As I am POCing a druid cluster there are couple of things the documentation is lacking in clarity or that I’m not understanding. Hopefully someone help me fill in the gaps.

Segment loss on ingestion. I believe this has happened to me because my target segment sizes were probably too large. In any case, my peon tasks OOMed and the segment I was tracking kind disappeared from the segment table. I don’t believe they were spread out to other segments because the segments were large in terms of row count. I could be mistaken but I’m not sure how to get insight into it. Is there a way to see this and how does druid handle situations like this where segments still in memory and haven’t been flushed to disk crash for whatever reason.

In terms of Peon tasks, do they run in the JVM of middle managers, historical or their own? I’m not too sure how to scale up my Peons if I wanted to avoid the OOM i encountered in my ingestion tasks.

During the OOM, I was running very large groupby queries which could also be a reason for the OOM. In terms of executing queries, could running large queries affect ingestion related tasks like peons? I didn’t think so but the timing of it seemed to indicate there might have been some correlation.

Thanks

Hey - glad to hear you’re giving Druid a try :smiley:

Individual ingestion subtasks generate their own logs - you can see those from within the console or on the host machine. That’s always the best place to go to see exactly what happened. The short answer is yes - Druid will handle that kind of situation in streaming ingestion as it tracks the topic offset that was last successfully ingested - so if you have to restart ingestion / you lose boxes etc. Druid will try to pick up where it left off.
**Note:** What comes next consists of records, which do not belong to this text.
DFT results

DFT-r2SCAN run on pyrite-type CdSe₂, point defect Se_Cd (q = 0), supercell of 24 atoms finished: calculated widest gap near the Fermi level = 0.492 eV, calculated gap between filled and empty levels = 0.000 eV
DFT-r2SCAN run on ordered BaAg₂Sn₁.₅Ge₀.₅ in Amm2, no. 38 finished: density = 7.252 g/cm³, mean distance to the nearest neighbour = 2.893 Å, lattice constant a = 6.786 Å, lattice constant b = 6.799 Å, lattice constant c = 11.27 Å, mean distance from Sn to its 5 nearest neighbours = 2.841 Å
DFT-r2SCAN run on C2 N3 Nb5 Ta5 in P3m1, no. 156, point defect W_Ta (site 1 of 5), 6.67% W doping finished: density of states within about 0.4 eV of the Fermi level = 0.394 states/eV per atom
MACE-MPA-0 (machine-learned potential) run on ordered BeZn₀.₂₅Cd₀.₇₅S₀.₅Te₁.₅ in Fmm2, no. 42 finished: volume = 26 Å³ per atom
DFT-HSE06 run on Al6 Ni3 Pt1 in P3m1, no. 156 finished: calculated band gap = 0.0 eV
DFT-PBEsol run on (110)-oriented Al1 Ir1 Ni1 Zr1 surface in F-43m, no. 216, 6.6 Å thin film finished: surface energy = 1.8 J/m²
MS-PBEl run on Ge1 Y2 in P31m, no. 157, point defect Pb_Ge (site 2 of 2), 1-in-9 replacement finished: density of states within about 0.4 eV of the Fermi level = 1.169 states/eV per atom
DFT-r2SCAN run on scheelite ZrGeO₄ finished: energy of formation = -2.8 eV per atom
DFT-r2SCAN run on NbMo3As6 in Cm, neutral B interstitial, 30-atom cell, from the pure elements finished: defect formation energy = 0.5 eV
r²SCAN+rVV10 run on alpha-NiMoO4 in C2/m finished: energy of formation = -1.9 eV per atom [measured: formation enthalpy = -251.3 kcal/mol (298 K)]
PET-OMat-S (machine-learned potential) run on Co4 Fe1 Zr1 in F-43m, no. 216, point defect Al_Fe, 1-in-4 replacement finished: substitution energy = -1.0 eV
DFT-HSE06 run on Sr5CaZn4 in P4/mmm, (110) surface, 8.2 Å film finished: density of states within about 0.2 eV of the Fermi level = 0.734 states/eV per atom
BLYP run on La3Pt4Ge2 in C2/m, (001) surface, 16.5 Å film finished: work function = 3.0 eV
DFT-PBEsol run on Al1 Ca1 Pt2 Si1 in P4/nmm, no. 129 (remark: without LO-TO splitting) finished: top optical phonon = 372 cm⁻¹
DFT-PBEsol run on Pd1 Ta3 V2 in Cmmm, no. 65 finished: volume = 16 Å³ per atom
DFT (LDA) run on Hf1 S6 Zr2 in R-3, no. 148 finished: calculated widest gap near the Fermi level = 0.784 eV, calculated gap between filled and empty levels = 0.784 eV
DFT results

Ir substituting for Hg in cinnabar-type HgSe (P3221) (1 in 12) was studied in HSE06+D3(BJ), where its theoretical occupied-unoccupied gap equals 0.000 eV.
Within rev-vdW-DF2, a lutetium-for-yttrium substitution (14-fold site) in Y$_{6}$PdIn$_{2}$ (P-62m) (site fraction 1/18) is found to have a density of electronic states g(E) within roughly 0.4 eV on either side of the Fermi level of 1.398 states/eV per atom.
Mo$_{4}$Al$_{3}$ (I4/mmm) was studied in r2SCAN, where its lattice parameter a equals 3.232 angstrom and its c-axis lattice parameter equals 20.51 angstrom.
VPd$_{3}$Cu$_{2}$ (P4/mmm) was studied in LDA, where its density of electronic states g(E) within roughly 0.2 eV on either side of the Fermi level equals 0.811 states/eV per atom.
Within PBEsol, the (001) face of Ti$_{2}$NbGe$_{6}$ (C222) (6.7 Å thick layer) is found to have a density of electronic states g(E) within roughly 0.2 eV on either side of the Fermi level of 1.060 states/eV per atom.
V$_{4}$SO$_{7}$ (Imm2) (near configuration) was studied in r2SCAN, where its density of electronic states g(E) within roughly 0.4 eV on either side of the Fermi level equals 0.357 states/eV per atom, its spin polarization near the Fermi level equals 86.59 %, its total spin magnetic moment of the cell equals 6.003 Bohr magnetons, its highest spin magnetic moment among all atomic sites equals 1.642 Bohr magnetons and its pair interaction energy E$_{int}$ (negative values indicate attraction) equals 1.224 eV.
A neutral gallium vacancy (site 1 of 2) in In$_{3}$GaTe$_{2}$Se$_{2}$ (P3m1) (vs. pure elements, 48 atoms/cell) was studied in MACE-MPA-0+D3(BJ) (machine-learned potential), where its formation energy E$_{f}$ equals 2.30 eV.
Within HISS, a neutral aluminum-on-gallium antisite in ordered YGa$_{1.5}$Al$_{1.5}$ (R-3m) (cell size N$_{atoms}$ = 32) is found to have a density of electronic states g(E) within roughly 0.4 eV on either side of the Fermi level of 0.284 states/eV per atom.
The (100) face of Ca$_{2}$AlF$_{8}$ (C2/m) (4.4 Å thick layer) was studied in r2SCAN (remark: doubtful: the average over energy may be far from the value at the Fermi level itself, and can even change the other way), where its density of electronic states g(E) within roughly 0.2 eV on either side of the Fermi level equals 0.538 states/eV per atom.
FeSi-type PdAl was studied in LDA, where its density of electronic states g(E) within roughly 0.4 eV on either side of the Fermi level equals 0.275 states/eV per atom.
Within PBEsol, Co$_{3}$GaAl$_{2}$In (C2/m) is found to have a formation enthalpy of -0.25 eV atom⁻¹.
Within HSE06, the (100) face of BaRhPdSb$_{2}$ (P4/nmm) (7.0 Å thick layer) is found to have a work function of 3.64 eV.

It’s worth looking at this doc that describes the indexing and handoff process that occurs - it can be really useful for deeeeeeeep troubleshooting because you can see what step a task got to and work back.
https://druid.apache.org/docs/latest/design/architecture.html#indexing-and-handoff

Peons have their own JVM properties: you can see there’s a setting called ‘druid.indexer.runner.javaOptsArray’ : https://druid.apache.org/docs/latest/configuration/index.html#middlemanager-configuration

Take a look here for some detailed info:
https://druid.apache.org/docs/latest/operations/basic-cluster-tuning.html#middlemanager

How is your box looking? Did the box itself start to run out of memory?